Productivity of an organization is defined as the ratio of outputs produced by the organization and the resources consumed in the process. Thus we can describe productivity mathematically as:
Productivity = Output / Inputs
Here the output refers to the quantity of and services produced by the company, and inputs refers to the quantities of resources such as labor, material, physical facilities, and energy consumed for producing the same.
Productivity is used to assess the extent to which certain outputs can be extracted from a given input. We can measure productivity for a single input resource such as manpower used, or for multiple resources. There can be many different types of productivity measurement depending on the type of resources considered. Some of the most common types of productivity measurements include labor productivity, machine or capital productivity, material productivity, and land productivity. Here the term ‘land’ is used to denote all natural resources rather than just land.
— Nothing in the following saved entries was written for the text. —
ML estimates for real and hypothetical materials (not simulated directly)

crystal	symmetry	functional	remark	maximum zone-center phonon frequency (no LO-TO splitting) [cm-1]
monoclinic YGeVS4	#11	ML-r²SCAN+U+rVV10	without LO-TO splitting	382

* Ba4MgCo3O12 (space group #8): ML-r2SCAN+U estimated dE_g^dir/d ln V 1.65 eV
* CrGaBiO6 (space group #11): ML-r2SCAN+U estimated dE_g^dir/d ln V 1.69 eV
* TiHgS6 (space group #12): ML-r2SCAN+rVV10 estimated dE_g^dir/d ln V 1.06 eV
* SbOF3 (space group #39): ML-r2SCAN+rVV10 estimated dE_g^dir/d ln V 0.54 eV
Surrogate-model predictions for real and hypothetical materials.

Compound & Theory & Remark & Result \\
\hline
rhombohedral TlBiS$_2$(01$\bar{1}$2) with a perovskite GdScO$_3$(100) overlayer & ML-r2SCAN+rVV10 with HSE06 band edges & 4f levels left out & valence band lineup (GdScO$_3$ measured from TlBiS$_2$) -2.39 eV \\
rhombohedral Ga$_2$O$_3$(0001) with a tetragonal WO$_3$(001) overlayer & ML-r2SCAN+rVV10 with HSE06 band edges & - & valence band lineup (WO$_3$ measured from Ga$_2$O$_3$) -1.22 eV \\
PbSe$_3$(100) [P$\bar{4}$2$_1$m] with a pyrochlore La$_2$Zr$_2$O$_7$(110) overlayer & ML-r2SCAN+rVV10 with HSE06 band edges & - & valence band lineup (La$_2$Zr$_2$O$_7$ measured from PbSe$_3$) -1.89 eV \\
P63/mmc Na3P(10-10) on Cmcm Sr3Sn2O7(100) & ML-r2SCAN+rVV10 with HSE06 band edges & - & valence band lineup (Na$_3$P measured from Sr$_3$Sn$_2$O$_7$) 2.53 eV \\
orthorhombic CsCuO(110) with a tetragonal AgAlS$_2$(101) overlayer & ML-r2SCAN+rVV10 with HSE06 band edges & - & valence band lineup (AgAlS$_2$ measured from CsCuO) -2.28 eV \\
cubic TiPtGe(110) with a tetragonal CaHCl(001) overlayer & ML-r2SCAN+rVV10 with HSE06 band edges & - & valence band lineup (CaHCl measured from TiPtGe) -3.25 eV \\
Fm-3m LiF(100) on C2/c SnNb2Te6(100) & ML-r2SCAN+rVV10 with HSE06 band edges & - & valence band lineup (LiF measured from SnNb$_2$Te$_6$) -4.36 eV \\
R-3m GeSb2Te4(0001) on P63/mmc SrIn2P2(10-10) & ML-r2SCAN+rVV10 with HSE06 band edges & - & valence band lineup (GeSb$_2$Te$_4$ measured from SrIn$_2$P$_2$) -0.77 eV \\
P-4m2 HgCdTe2(100) [zincblende (110)] on P21 Te2O5(10-1), fit 2 & ML-r2SCAN+rVV10 with HSE06 band edges & - & valence band lineup (HgCdTe$_2$ measured from Te$_2$O$_5$) 2.58 eV \\
tetragonal CuGaSe$_2$(101) with a cubic KTaO$_3$(100) overlayer, lattice match 2 & ML-r2SCAN+rVV10 with HSE06 band edges & - & valence band lineup (KTaO$_3$ measured from CuGaSe$_2$) -2.32 eV \\
monoclinic Cu$_2$GeS$_3$(010) with an orthorhombic Ca$_2$SnO$_4$(111) overlayer & ML-r2SCAN+rVV10 with HSE06 band edges & - & valence band lineup (Ca$_2$SnO$_4$ measured from Cu$_2$GeS$_3$) -2.55 eV \\
F-43m ZnTe(110) on Fm-3m Cs2PbCl6(111) & ML-r2SCAN+rVV10 with HSE06 band edges & - & valence band lineup (ZnTe measured from Cs$_2$PbCl$_6$) 2.13 eV \\
cubic ZnGa$_2$O$_4$(110) with a cubic NaF(100) overlayer & ML-r2SCAN+rVV10 with HSE06 band edges & - & valence band lineup (NaF measured from ZnGa$_2$O$_4$) -1.65 eV \\
cubic RbBr(100) with a cubic BaF$_2$(111) overlayer & ML-r2SCAN+rVV10 with HSE06 band edges & - & valence band lineup (BaF$_2$ measured from RbBr) -2.36 eV \\
monoclinic BiSe$_2$(100) with a cubic InP(110) overlayer & ML-r2SCAN+rVV10 with HSE06 band edges & - & valence band lineup (InP measured from BiSe$_2$) -0.25 eV \\
ferroelectric orthorhombic ZrO$_2$(100) with a stannite Cu$_2$CdSnTe$_4$(101) overlayer & ML-r2SCAN+rVV10 with HSE06 band edges & - & valence band lineup (Cu$_2$CdSnTe$_4$ measured from ZrO$_2$) 3.72 eV \\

Estimates from a network trained on simulations (not first-principles results).

* Bi9Lu5Ba12O42 in No. 12: ML-r2SCAN electron polaron effective mass 0.50 m₀
* In11PtSc in No. 1: ML-r2SCAN −ε′/ε″ (633 nm) 0.86
* Mn5Mg3 in Cmmm: ML-r2SCAN bulk modulus B 54 GPa
* NaReO4 in Pnma, (100) surface, from the bulk band edges: ML-r2SCAN electron affinity (EA) 3.21 eV
* Cs2Te in No. 148: ML-r²SCAN+rVV10 shifted to the HSE06 gap theoretical maximum power conversion efficiency of a 0.5 μm thick solar cell from direct absorption 3.6 %
* Zr2VGaN in P4/mmm: ML-r2SCAN root-mean-square Fermi velocity 3.26 ×10⁵ m/s
* IrFe2MnO6 in No. 33: ML-r²SCAN+U and HSE06 infrared intensity sum 9769 km/mol
* InSiF7 in P21, at 300 K: ML-r2SCAN heat-capacity-weighted anharmonic phonon linewidth as a percentage of frequency 3.52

Ca$_2$NiZrSe$_5$ (space group Cmc2$_1$) | ML-HSE06 | predicted band gap E$_g$: 0.85 eV
Ca$_2$Cu(AsO$_4$)$_2$ (space group C2/m) | ML-HSE06 | predicted band gap E$_g$: 4.21 eV
Cd4Nb2O9 (space group P21/m) | ML-HSE06 | predicted band gap E$_g$: 3.80 eV
MgBeC (space group P63/mmc) | ML-HSE06 | predicted band gap E$_g$: 1.40 eV
Zr(SiO3)2 (space group P21/c) | ML-DD-r²SCANH with spin-orbit coupling | predicted band gap E$_g$: 8.54 eV
In$_7$Cu$_7$GeAs$_7$O$_9$ (space group P$\bar{4}$) | ML-G0W0 with spin-orbit coupling | predicted band gap E$_g$: 0.25 eV
β-AgI$_3$O$_8$ | ML-DD-RSH-CAM with spin-orbit coupling | predicted band gap E$_g$: 5.00 eV
Cs$_2$Li$_6$BeC$_3$Cl$_6$ (space group Pnma) | ML-HSE06 | predicted band gap E$_g$: 4.42 eV
CaZn$_2$O$_3$ (space group P$\bar{6}$2m) | ML-HSE06 | predicted band gap E$_g$: 3.02 eV
Pb$_2$CoZr$_2$O$_7$ (space group P$\bar{4}$2$_1$m) | ML-HSE06 | predicted band gap E$_g$: 3.10 eV
tetragonal RbK2Ga2F7 (space group I4/mmm) | ML-HSE06 | predicted band gap E$_g$: 4.70 eV
Gd$_2$VCo$_2$AuO$_9$ (space group Cmcm) | ML-G0W0 with spin-orbit coupling | predicted band gap E$_g$: 2.00 eV
LiBa$_5$GdCa$_5$O$_{12}$ (space group P2$_1$/m) | ML-HSEsol | predicted band gap E$_g$: 3.91 eV
NiCoSnMo$_4$B$_7$N$_7$SeS$_7$I$_6$ (space group P3) | ML-HSE06 | predicted band gap E$_g$: 1.04 eV
InGa$_2$Te$_4$ (space group I$\bar{4}$) | ML-HSE06 | predicted band gap E$_g$: 0.00 eV
Cs$_{20}$BiSb$_3$S$_{16}$F$_8$ (space group Amm2) | ML-HSEsol | predicted band gap E$_g$: 2.29 eV
Lu$_3$GaO$_6$ (space group Cmc2$_1$) | ML-HSE06 | predicted band gap E$_g$: 5.16 eV
RbInSiS4 (space group P21) | ML-HSE06 | predicted band gap E$_g$: 3.77 eV
Mg$_7$P$_2$N$_8$ (space group P$\bar{1}$) | ML-HSE06 | predicted band gap E$_g$: 3.91 eV
Sb$_2$SiSe$_4$ (space group P4$_2$/m) | ML-QSGW | predicted band gap E$_g$: 2.30 eV
TlSr2RuO6 (space group P21/c) | ML-HSE06 | predicted band gap E$_g$: 2.00 eV
BiAs$_2$S$_4$ (space group P1) | an ML model of an optimally tuned hybrid with spin-orbit coupling | predicted band gap E$_g$: 1.63 eV
Ga$_2$AlCrSe$_6$ (space group C2/c) | ML-HSE06 | predicted band gap E$_g$: 1.38 eV
As$_2$Te$_2$Ge (space group R$\bar{3}$m) | ML-DD-RSH-CAM with spin-orbit coupling | predicted band gap E$_g$: 0.20 eV
Ba$_3$Y$_6$Si$_{10}$P$_2$O$_{37}$ (space group P4/nmm) | ML-HSE06 | predicted band gap E$_g$: 6.31 eV
Sc$_3$Zn$_6$Ag$_3$Te$_4$S$_{22}$ (space group Cmcm) | ML-HSE06 | predicted band gap E$_g$: 1.44 eV
Ba$_2$AlS$_4$ (space group P$\bar{1}$) | ML-HSE06 | predicted band gap E$_g$: 2.94 eV
PbLaF5 (space group C2/c) | ML-HSE06 | predicted band gap E$_g$: 6.60 eV
La$_5$Se$_2$AsS$_4$ (space group P2$_1$/m) | ML-HSE06+D3 | predicted band gap E$_g$: 0.82 eV
Sr$_4$U$_2$PPb$_2$S$_{15}$ (space group P4/mbm) | ML-HSE06 | predicted band gap E$_g$: 2.12 eV
V4GaSiN2 (space group P-6m2) | ML-HSE06 | predicted band gap E$_g$: 0.00 eV
C$_6$H$_4$ClN$_3$O$_4$ (space group P2$_1$) | ML-HSE06 | predicted band gap E$_g$: 3.25 eV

Estimates from a network trained on simulations for possibly hypothetical materials (not simulated directly).

ML-r2SCAN with HSE06 band edges predicts that the 4H-SiC(000-1)–Ti interface (remark: this method failed a lab check) has an electron barrier of 0.7 eV. ML-r²SCAN predicts that ZnBeAlAsN4 (P21/c) has an electronic permittivity by r2SCAN of 4.8. ML-r2SCAN, quasi-harmonic to first order predicts that GaAcO3 (R-3c, no. 167) has a mean linear thermal expansion at 300 K by r2SCAN of 10 10⁻⁶/K. ML-r²SCAN predicts that amorphous Al2O3-SiO2-SrO-TiO2 (28.2 mol% SiO2, 16.9 mol% SrO and 14.1 mol% TiO2, balance Al2O3) (remark: a learned potential made the glass) has a formation energy of -3.1 eV/atom. ML-r2SCAN with HSE06 band edges gives the InGaAs2(110)–YB2 interface (remark: this method failed a lab check) an electron barrier of -0.1 eV. ML-r2SCAN+rVV10 gives two-layer V2MnS6 (remark: this method failed a lab check) a work of separation of 0.35 J/m². ML-HSE predicts that NaBa16Ag7Sc8Te32 (I4/mmm) has an estimated band gap of 1.3 eV. ML-r²SCAN predicts that Al12Ag4Pd7Pt (P4/m) has a plasma frequency of 6.0 eV.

| Formula | Symmetry | Theory | Bulk modulus [GPa] |
|---|---|---|---|
| Mn$_{3}$Ga intermetallic | I4/mmm | ML-r²SCAN | 89 |
| tantalum ruthenium silicide Ta$_{2}$Ru$_{3}$Si$_{2}$ | R3m | ML-r²SCAN | 245 |
| calcium vanadium nickel phosphide CaVNiP$_{2}$ | I$\bar{4}$m2 | ML-r²SCAN | 82 |
| Cu$_{5}$Zn$_{3}$ intermetallic | I4/m | ML-r²SCAN | 143 |
| Mn$_{2}$P$_{6}$Cu | P4$_{2}$/mnm | ML-r²SCAN | 125 |
| bismuth oxide BiO$_{2}$ | P4$_{2}$/mnm | ML-r2SCAN+rVV10 | 142 |
| WNiPt intermetallic | Ama2 | ML-r²SCAN | 298 |
| YPtNiAl$_{2}$ intermetallic | I4mm | ML-r²SCAN | 126 |
| KCa2Ni2Ru4Ge2P4 | I4/mmm | ML-r²SCAN | 79 |
| Zr$_{3}$As$_{2}$P | P$\bar{3}$m1 | ML-r²SCAN | 130 |
| SrP$_{4}$O$_{11}$ | P$\bar{1}$ | ML-r2SCAN+U | 38 |
| AlGa$_{3}$Ge$_{4}$Pd$_{16}$ | Cm | ML-r²SCAN | 156 |
| Sr$_{2}$Ag$_{3}$GeAl$_{4}$ | P$\bar{4}$m2 | ML-r²SCAN | 65 |
| La5Ga2Bi2 | Cmce | ML-r²SCAN | 47 |
| Sr$_{6}$Ga$_{3}$B$_{2}$CS$_{15}$ | Pnma | ML-r2SCAN+rVV10 | 44 |
| strontium magnesium copper arsenide Sr$_{3}$Mg$_{2}$Cu$_{4}$As$_{6}$ | P4mm | ML-r²SCAN | 63 |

A fitted model's guesses for materials that may not exist (not first-principles results)

Q: What does ML-r2SCAN+rVV10 give for α-Ge3N4(10-10) on top of perovskite NdScO3(101), fit 3 (remark: this method failed a lab check)?
A: The work of separation is 2.4 J/m^2.

Q: What does ML-r2SCAN+rVV10 give for Fm-3m Co2FeAl(110) on R-3m RbTmO2(10-14) (remark: this method failed a lab check)?
A: The work of separation is 1.0 J/m^2.

Q: What does ML-r2SCAN+rVV10 give for cubic BaF2(111) on top of rhombohedral RbLuS2(0001) (remark: this method failed a lab check)?
A: The work of separation is 0.2 J/m^2.

Task: estimate the ML-r2SCAN+rVV10 result for R-3m As(0001) on Fm-3m PrH2(111) (remark: this method failed a lab check).
Answer: work of separation 1.1 J/m^2

Q: What does ML-r2SCAN+rVV10 give for tetragonal MoSi2(001) on top of trigonal SrMg2N2(10-11) (remark: this method failed a lab check)?
A: The work of separation is 1.3 J/m^2.

Q: What does ML-r2SCAN+rVV10 give for R-3m PtTe(0001) on I-42d AgInTe2(001) (remark: this method failed a lab check)?
A: The work of separation is 0.3 J/m^2.

Task: estimate the ML-r2SCAN+rVV10 result for CsCl-type TlCl(110) on top of cubic BAs(110), fit 3 (remark: this method failed a lab check).
Answer: work of separation 0.5 J/m^2

Task: estimate the ML-r2SCAN+rVV10 result for monoclinic MoO2(100) on top of fcc Al(111), fit 3 (remark: this method failed a lab check).
Answer: work of separation 2.0 J/m^2

Q: What does ML-r2SCAN+rVV10 give for P-6m2 WN(10-10) on P63/mmc Mo2GaC(10-10) (remark: this method failed a lab check)?
A: The work of separation is 1.6 J/m^2.

Q: What does ML-r2SCAN+rVV10 give for cubic Rb2S(110) on top of cubic CdSe(110) (remark: this method failed a lab check)?
A: The work of separation is 0.7 J/m^2.

Task: estimate the ML-r2SCAN+rVV10 result for cubic InSb(111)A on top of tetragonal Zr9S2(101), fit 2 (remark: this method failed a lab check).
Answer: work of separation 2.5 J/m^2

Task: estimate the ML-r2SCAN+rVV10 result for hexagonal Ru(0001) on top of tetragonal Nb5Te4(110), fit 2 (remark: this method failed a lab check).
Answer: work of separation 2.2 J/m^2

Estimates, from a fitted model

ML-estimated fundamental gap [electronvolts]:
Ba2Mg(BS2)6 is 3.49
Br6Sr4Se is 4.73
Ba2SrTeO6 is 4.12
In0.44B0.56P is 1.71
KBa2NO5 is 3.81
Ag2KO3Sb is 2.62
Ga1.2Sb0.8Se0.3 is 0.77
AgAlGeSe4 is 2.22
Sn3Cl6Br is 3.70
Pb0.94Fe0.06Te0.55Se0.35S0.1 is 0.31
Ba0.94Sr0.06O is 4.21
MgAg2SnS4 is 2.17
Nb2Pt3S8 is 1.18
CaSn2O5 is 3.96
YVSi2O8 is 3.44
Sn5O2(AsO4)2 is 2.69
Cs0.98K0.02CoO2 is 1.30
Sr3La2Ga2Sn6O21 is 4.01
In0.4Al3.6P6S18 [No. 5] is 2.89
Cu1.1242Ag0.0978Ga5.187Se7.591 is 1.78
Mn0.1Cd0.9Cu2S4Si is 2.57
Cs2AgBi0.95Sb0.05Cl6 is 2.73
Mn0.8Ba0.2O is 2.49
K6CuTe2O10 is 2.46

When it is desirable to determine productivity involving more than one type of inputs and/or outputs, we can use some weighted measure of input and output quantities.
Productivity may be measured for all the factors of production taken together. This measure of productivity, called total factor productivity, is generally used for measuring changes in productivity due to reasons other than those of factors employed. For example, the climatic variations may affect the agricultural production of a country. The most widely used measure of this type is in monetary terms. Thus, combined productivity of all the materials used in manufacture of steel may be measured in terms of cost of raw materials per ton of steel produced.
Measures of productivity describe how well the resources of an organization are being used to produce input. They are very useful in achieving and maintaining high level of performance in any organization, particularly in improving the efficiency of various operations within the organization as well as for the total organization. Productivity measures are also used for planning, monitoring, and improving performance at national levels.
Productivity measures provide a means to managers to ascertain, plan control and improve efficiency at different levels of organization. The also facilitate comparison of performance of different companies within a market or industry. This helps manager set improvement targets for organization’s long term strategic plans, and in developing suitable competitive strategy.
Productivity measures are also essential for motivating employees through payment of incentive for high productivity. In addition, the availability of comparative performance data itself becomes a tool for self motivation of employees.
In summary we can say that measures of productivity are not just important for good performance in all organizations – they are essential. No organization can continue to operate for long without using some productivity measures, and their performance is influence by the nature of productivity measures used.